Yesterday morning, Ishaan and I were standing in the kitchen. He was saying the word “baby” over and over again. I looked down at him and said, “Where’s the baby Ishu? Where’s the baby?”
He immediately turned around, ran into our room, and pointed at the mirror.
“Baby,” he says.
I mean, he’s not wrong. There’s a baby in the mirror when he looks into it.
His little brain keeps on growing, keeps on absorbing, keeps on learning.
I was telling a friend the other day that this is SUCH a fun age. She has a little guy a few years older than Ishaan. She responded, “Just you wait. It gets better and better!”
When Ankur and I were driving back from Newport Beach on Sunday, Ishaan had fallen asleep in the back. We were running through the list of to-dos for the week. The things we needed to get done before leaving for Chicago.

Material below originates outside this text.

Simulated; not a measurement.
{"material": "amorphous SiO₂/largely crystalline HfO₂ with an oxide layer of 50% Be and 50% P", "family": "dipole layers between amorphous silica and largely crystalline hafnia", "design": {"dopant": "Be", "codopant": "P", "share": 50}, "added_cations_1e14_per_cm2": {"Be": 3.63, "P": 3.63}, "method": "Learned potentials made this structure. NEP89 quenched the two films, and PET-MAD relaxed them, and then, with every mass set to 25 u, melted the middle of the stack at 5000 K, held it at 3200 K for 4.5 ps, cooled it to 1400 K in 9 ps and then to 100 K, and relaxed it. r²SCAN at 500 eV (PAW, Γ point, dipole correction) then relaxed it for up to 12 steps, towards 0.12 eV/Å. Atoms tagged 0 stayed where the potentials put them, and those tagged 2 moved as one body. The undoped stacks' and crystalline oxides' values were calculated beforehand in the DFT code, with the same PAW files. A threshold shift is the vacuum step of a blank, which is the same stack with a layer of HfO₂, less this stack's. In trials with P alone, no chain of bonds joined the silica to the hafnia in 3 of 16 cells. The shift of such a cell is that of two separate faces with the oxide between them, and not of a bonded gate stack.", "check_against_measurements": "This method missed its check: for six elements, differences between mean shifts were 0.32 V off, where 0.25 was allowed and predicting no change gives 0.44. That supports a large change's direction, and not its size. The other quantities are unchecked. No measured shift was compared for Be. No measured shift was compared for P.", "limits": "There is no silicon channel, gate metal or fixed charge, and the layer was put at the interface by hand. The potentials have no explicit long-range electrostatics. PET-MAD's energies favour large dipoles more than r²SCAN's do, so it probably exaggerates differences between layers. The slab's free faces can set its gap. The melt's height is fixed by an assumed volume for each oxide, which the added thickness mostly repeats.", "note": "This is one small glass. Its step scatters from glass to glass by 0.6 to 1.2 V, depending on the layer, so only the mean of many is a prediction. A state's shares are as the DFT code divides it among the atoms, and another division would give other shares.", "zero_of_the_shifts": "The blank only adds HfO₂ to HfO₂, which should shift nothing, yet its vacuum step lies 0.26 ± 0.05 V from that of the stack with no layer, for an unknown cause. So the zero of these shifts is unsure by about that much, and those from the blank were mostly more negative than the measured ones. This layer's mean shift is negative from the blank and positive from the stack with no layer, so the calculation doesn't show which way it moves a threshold.", "threshold_shift_of_all_cells_V": {"mean": -0.254, "standard_error": 0.106, "cells": 126, "mean_from_the_stack_with_no_layer": 0.026}, "r2SCAN": {"vacuum_step_hafnia_less_silica_eV": 0.302, "slab_gap_eV": 3.805, "highest_filled_state_shares": {"O": 0.94, "Si": 0.0, "Hf": 0.06, "P": 0.0, "Be": 0.0}, "lowest_empty_state_shares": {"O": 0.71, "Si": 0.28, "Hf": 0.01, "P": 0.0, "Be": 0.01}, "threshold_shift_V": -1.641, "largest_force_left_eV_per_angstrom": 0.098, "dopants": {"Be": {"effective_coordination_number": 2.71, "oxygen_bond_angstrom": 1.538, "share_of_its_oxygens_on_Si": 0.45, "share_of_its_oxygens_on_Hf": 0.27}, "P": {"effective_coordination_number": 3.93, "oxygen_bond_angstrom": 1.535, "share_of_its_oxygens_on_Si": 0.38, "share_of_its_oxygens_on_Hf": 0.38}}, "Si_O_Si_bridges": 42, "oxygens_on_one_Si": 12, "O_O_bonds": 0}, "structure_from_the_learned_potentials": {"cell_angstrom": [10.5, 10.5, 29.0], "elements": "O Si O O O O Si O O O Si O O O Si O O Si O Si O Si O O O Si O Si Si O Si Si O O O O Si O O O O O Si O O O O O Si Si Si Si O O O O O O O O Si O O Si Si Si O O Si O Si O Hf O O O Hf Hf Hf O O O Hf Hf O O O Hf Hf O O Hf O O O O Hf O O Hf Hf Hf O O O O O O Hf O Hf O O O O O Hf O Hf Hf O Hf O Hf O O O O O O Hf O Hf O O O O O Hf Hf O O O O P P O P Be O Be O O O O O O O O Be O O O Be O P", "tags": "1010111101100101101110101000101111011100001000010010101001000001011011002222222111221221121211111221122211222111212121212121212122112212121112111111111111111111111111", "positions_angstrom": [[3.58, 2.338, 15.582], [9.276, 6.598, 8.809], [1.653, 9.284, 10.442], [2.996, 5.014, 5.092], [6.37, 2.811, 10.584], [8.326, 6.878, 13.1], [0.745, 6.096, 12.549], [6.972, 8.484, 14.822], [1.563, 6.036, 6.822], [8.589, 6.551, 10.344], [0.32, 9.027, 11.286], [9.256, 2.443, 7.376], [2.486, 1.594, 8.816], [6.957, 0.531, 15.026], [8.118, 1.306, 7.265], [8.529, 1.326, 11.144], [4.624, 4.238, 12.069], [5.619, 5.34, 8.363], [3.123, 0.694, 11.454], [3.171, 9.865, 10.512], [9.997, 2.218, 13.17], [3.418, 9.474, 7.346], [2.874, 4.834, 15.025], [8.483, 7.932, 8.29], [4.277, 8.9, 11.24], [4.455, 5.193, 5.794], [5.246, 6.572, 5.432], [1.819, 4.564, 6.159], [5.751, 9.412, 11.676], [4.248, 5.209, 7.452], [2.585, 3.289, 14.787], [1.527, 2.617, 9.663], [0.599, 7.596, 12.011], [2.148, 5.36, 12.274], [0.328, 7.123, 8.755], [6.869, 8.342, 11.317], [8.006, 7.242, 14.671], [2.549, 3.544, 10.516], [0.644, 3.569, 8.663], [4.739, 2.2, 7.509], [10.146, 8.079, 6.381], [4.772, 8.794, 6.77], [8.501, 5.832, 11.881], [6.522, 4.073, 7.843], [7.016, 1.912, 6.231], [3.622, 9.763, 8.948], [6.17, 6.789, 7.89], [6.133, 0.274, 10.861], [5.922, 2.996, 6.752], [5.887, 7.631, 6.517], [7.122, 1.402, 10.3], [8.675, 8.676, 6.865], [9.433, 9.048, 10.527], [8.685, 10.321, 6.913], [0.519, 1.883, 10.698], [0.257, 4.085, 6.056], [2.465, 3.141, 6.68], [7.262, 4.825, 11.888], [2.119, 8.528, 7.199], [7.323, 1.287, 8.68], [10.026, 3.853, 7.509], [3.101, 0.407, 6.613], [5.366, 3.873, 5.492], [5.946, 4.252, 11.128], [0.922, 7.451, 7.262], [10.0, 1.288, 11.804], [9.994, 5.189, 12.003], [9.201, 5.213, 7.91], [3.025, 4.03, 11.963], [5.516, 5.274, 9.946], [3.167, 1.871, 7.36], [7.318, 8.254, 6.027], [9.79, 2.387, 22.379], [8.436, 9.391, 23.839], [3.185, 5.887, 23.849], [8.435, 5.887, 23.841], [9.803, 5.886, 22.372], [7.134, 4.134, 23.478], [9.803, 9.388, 22.37], [1.8, 2.61, 19.927], [2.47, 0.335, 14.201], [4.482, 9.102, 20.164], [1.888, 7.637, 23.479], [7.14, 7.638, 23.47], [1.689, 5.926, 20.066], [8.377, 0.651, 21.889], [5.986, 2.389, 23.907], [0.332, 2.186, 18.536], [8.19, 7.443, 19.712], [3.127, 4.13, 21.898], [2.338, 4.822, 17.949], [1.881, 0.639, 23.486], [7.602, 3.854, 17.571], [2.14, 9.782, 19.575], [9.613, 5.993, 20.258], [5.567, 9.78, 13.284], [5.302, 9.133, 18.342], [0.733, 2.387, 23.908], [5.656, 4.135, 22.094], [6.924, 5.731, 17.437], [8.2, 3.799, 19.651], [4.551, 5.888, 22.376], [0.407, 4.135, 22.096], [5.995, 5.892, 23.899], [2.723, 2.856, 13.129], [9.731, 2.274, 20.273], [3.139, 7.639, 21.895], [5.655, 0.641, 22.094], [4.539, 2.389, 22.386], [4.311, 0.416, 17.994], [3.196, 1.13, 19.577], [4.219, 5.951, 20.232], [5.996, 9.386, 23.9], [0.914, 8.015, 18.756], [5.666, 7.639, 22.082], [8.881, 1.711, 17.953], [7.134, 0.64, 23.478], [6.593, 7.606, 18.288], [4.55, 9.389, 22.378], [3.224, 0.517, 16.273], [3.177, 2.39, 23.867], [2.912, 7.566, 19.848], [8.378, 4.128, 21.89], [0.257, 5.952, 18.539], [0.744, 5.891, 23.903], [2.126, 1.553, 17.739], [3.184, 9.39, 23.85], [7.132, 2.268, 20.03], [0.407, 0.642, 22.095], [3.126, 0.651, 21.9], [3.27, 5.94, 16.699], [5.047, 5.356, 17.009], [1.882, 4.134, 23.485], [8.427, 2.389, 23.858], [0.529, 6.194, 14.16], [0.418, 7.638, 22.086], [7.158, 5.522, 19.567], [8.39, 7.64, 21.885], [8.292, 0.642, 19.687], [3.056, 4.312, 19.862], [1.854, 9.59, 17.017], [0.743, 9.385, 23.902], [10.166, 4.065, 18.34], [0.018, 10.487, 18.477], [0.446, 7.382, 15.171], [10.213, 2.059, 14.728], [10.497, 0.6, 15.025], [1.159, 9.496, 18.384], [1.071, 10.146, 14.339], [7.473, 6.028, 15.512], [8.343, 2.68, 16.893], [3.656, 7.622, 17.943], [0.134, 10.34, 12.34], [4.935, 9.651, 15.75], [9.451, 7.752, 15.309], [4.331, 2.639, 20.177], [0.982, 2.936, 15.074], [1.064, 6.782, 16.434], [6.853, 10.118, 18.905], [2.857, 1.064, 12.887], [9.076, 2.677, 15.483], [9.012, 6.782, 17.97], [1.155, 8.589, 14.611], [8.159, 8.266, 10.59], [9.092, 9.247, 20.247], [6.149, 9.84, 14.754]]}, "structure_after_r2SCAN": {"cell_angstrom": [10.5, 10.5, 29.0], "elements": "O Si O O O O Si O O O Si O O O Si O O Si O Si O Si O O O Si O Si Si O Si Si O O O O Si O O O O O Si O O O O O Si Si Si Si O O O O O O O O Si O O Si Si Si O O Si O Si O Hf O O O Hf Hf Hf O O O Hf Hf O O O Hf Hf O O Hf O O O O Hf O O Hf Hf Hf O O O O O O Hf O Hf O O O O O Hf O Hf Hf O Hf O Hf O O O O O O Hf O Hf O O O O O Hf Hf O O O O P P O P Be O Be O O O O O O O O Be O O O Be O P", "tags": "1010111101100101101110101000101111011100001000010010101001000001011011002222222111221221121211111221122211222111212121212121212122112212121112111111111111111111111111", "positions_angstrom": [[3.764, 2.313, 15.384], [9.276, 6.598, 8.809], [1.617, 9.275, 10.352], [2.996, 5.014, 5.092], [6.368, 2.78, 10.58], [8.447, 6.915, 12.952], [0.766, 6.044, 12.403], [7.144, 8.434, 14.719], [1.563, 6.036, 6.822], [8.57, 6.504, 10.296], [0.29, 8.988, 11.198], [9.256, 2.443, 7.376], [2.486, 1.594, 8.816], [7.125, 0.484, 14.71], [8.118, 1.306, 7.265], [8.516, 1.302, 11.137], [4.641, 4.209, 12.048], [5.619, 5.34, 8.363], [3.106, 0.681, 11.384], [3.133, 9.84, 10.49], [10.17, 2.192, 13.06], [3.418, 9.474, 7.346], [2.982, 4.796, 14.78], [8.483, 7.932, 8.29], [4.219, 8.857, 11.212], [4.455, 5.193, 5.794], [5.246, 6.572, 5.432], [1.819, 4.564, 6.159], [5.724, 9.332, 11.58], [4.248, 5.209, 7.452], [2.692, 3.241, 14.673], [1.526, 2.606, 9.645], [0.593, 7.531, 11.851], [2.19, 5.362, 12.137], [0.328, 7.123, 8.755], [6.797, 8.25, 11.146], [8.186, 7.213, 14.55], [2.575, 3.524, 10.456], [0.644, 3.569, 8.663], [4.739, 2.2, 7.509], [10.146, 8.079, 6.381], [4.772, 8.794, 6.77], [8.542, 5.777, 11.821], [6.522, 4.073, 7.843], [7.016, 1.912, 6.231], [3.622, 9.763, 8.948], [6.17, 6.789, 7.89], [6.118, 0.222, 10.814], [5.922, 2.996, 6.752], [5.887, 7.631, 6.517], [7.111, 1.369, 10.301], [8.675, 8.676, 6.865], [9.395, 8.998, 10.449], [8.685, 10.321, 6.913], [0.49, 1.833, 10.596], [0.257, 4.085, 6.056], [2.465, 3.141, 6.68], [7.282, 4.802, 11.874], [2.119, 8.528, 7.199], [7.323, 1.287, 8.68], [10.026, 3.853, 7.509], [3.101, 0.407, 6.613], [5.366, 3.873, 5.492], [5.964, 4.225, 11.126], [0.922, 7.451, 7.262], [10.015, 1.236, 11.733], [10.026, 5.109, 11.866], [9.201, 5.213, 7.91], [3.046, 4.009, 11.904], [5.534, 5.253, 9.941], [3.167, 1.871, 7.36], [7.318, 8.254, 6.027], [10.068, 2.275, 22.108], [8.714, 9.279, 23.568], [3.463, 5.774, 23.578], [8.713, 5.774, 23.57], [10.081, 5.774, 22.101], [7.412, 4.022, 23.207], [10.081, 9.276, 22.099], [2.036, 2.519, 19.687], [2.57, 0.296, 14.107], [4.754, 8.996, 19.9], [2.166, 7.524, 23.208], [7.418, 7.525, 23.199], [1.94, 5.815, 19.791], [8.655, 0.539, 21.618], [6.264, 2.277, 23.636], [0.557, 2.11, 18.288], [8.427, 7.33, 19.462], [3.405, 4.017, 21.627], [2.591, 4.721, 17.669], [2.159, 0.527, 23.215], [7.767, 3.749, 17.387], [2.384, 9.66, 19.336], [9.861, 5.873, 19.99], [5.62, 9.609, 13.195], [5.547, 9.06, 18.07], [1.011, 2.275, 23.637], [5.934, 4.022, 21.823], [7.133, 5.624, 17.241], [8.429, 3.699, 19.436], [4.829, 5.775, 22.105], [0.685, 4.022, 21.825], [6.273, 5.78, 23.628], [2.717, 2.805, 13.014], [9.977, 2.175, 20.007], [3.418, 7.527, 21.624], [5.933, 0.529, 21.823], [4.817, 2.276, 22.114], [4.514, 0.346, 17.825], [3.415, 1.03, 19.408], [4.47, 5.84, 19.95], [6.274, 9.273, 23.629], [1.118, 7.921, 18.513], [5.944, 7.526, 21.811], [9.114, 1.609, 17.692], [7.412, 0.528, 23.206], [6.815, 7.508, 18.074], [4.828, 9.276, 22.107], [3.44, 0.492, 16.128], [3.455, 2.278, 23.596], [3.162, 7.459, 19.594], [8.656, 4.016, 21.619], [0.486, 5.833, 18.286], [1.022, 5.778, 23.632], [2.342, 1.481, 17.505], [3.462, 9.278, 23.579], [7.381, 2.157, 19.802], [0.685, 0.529, 21.824], [3.404, 0.538, 21.628], [3.5, 5.884, 16.451], [5.268, 5.278, 16.695], [2.16, 4.022, 23.214], [8.705, 2.277, 23.587], [0.548, 6.125, 14.007], [0.696, 7.526, 21.815], [7.38, 5.428, 19.356], [8.668, 7.527, 21.614], [8.526, 0.531, 19.412], [3.312, 4.209, 19.593], [2.06, 9.515, 16.781], [1.021, 9.272, 23.63], [10.381, 3.962, 18.036], [0.263, 10.408, 18.275], [0.587, 7.328, 15.002], [10.337, 2.002, 14.616], [10.595, 0.539, 14.914], [1.384, 9.397, 18.163], [1.224, 10.075, 14.361], [7.696, 5.937, 15.306], [8.515, 2.606, 16.711], [3.877, 7.538, 17.681], [0.105, 10.283, 12.232], [5.175, 9.609, 15.655], [9.614, 7.768, 15.18], [4.578, 2.532, 19.906], [1.106, 2.852, 15.03], [1.247, 6.722, 16.226], [7.107, 10.082, 18.505], [2.876, 1.067, 12.814], [9.164, 2.642, 15.28], [9.223, 6.638, 17.712], [1.31, 8.504, 14.394], [8.129, 8.214, 10.521], [9.304, 9.136, 19.96], [6.319, 9.771, 14.594]]}, "run_times": ["melt and quench of 2 cells with the learned potential PET-MAD, 64 runs (166 atoms): 2,256 to 5,092 s each on 4 vCPUs (AMD EPYC, Intel Xeon).", "r²SCAN relaxation, 126 runs (166 atoms): 120 to 810 s each on 16 vCPUs (AMD EPYC, Intel Xeon).", "HSE06 single point, 4 runs (166 atoms): 592 to 668 s each on 16 vCPUs (AMD EPYC, Intel Xeon)."]}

Ankur smiled and threw up his hands and said, “Gah. Whose idea was it to have a baby anyway?!”
I laughed and thought back to our trip – just the two of us – across country to Tennessee back in 2016. “Seriously. This trip is a gajillion times harder now that we’ve got him in tow.”
Ankur agreed and added, “It’s crazy. Kids make everything SO much harder. Anything else that would make life that much harder and more challenging, we’d find a way to get rid of it. But kids make things so hard and yet we want them around.”
I responded, “Agreed. I feel anxious and overwhelmed at times and I’m so tired, but if I could snap my fingers and get my old life back – without him – I would never do it.”
He is a bad sleeper. A super fast toddler that can get his hands onto anything in less than 2 seconds. And his shit will take up ALL the suitcases come Sunday.
But he’s the most most most most fun. He likes to “pound it” – bringing his fist to other peoples’ fists. And then when they pull their fist back and make a sound with their mouth while spreading their fingers wide, he watches so intently. And then signs and says, “mo, mo, mo,” asking for you to do it all over again.
Recently, he started walking backwards. Unintentionally. And the first few times it happened, he cried because he didn’t know how to stop. So he’d either bump into something or fall back on his butt. And then he’d burst into tears.
Our little drunk toddler.
He’s the most exhausting, most challenging, yet most fun addition to our lives.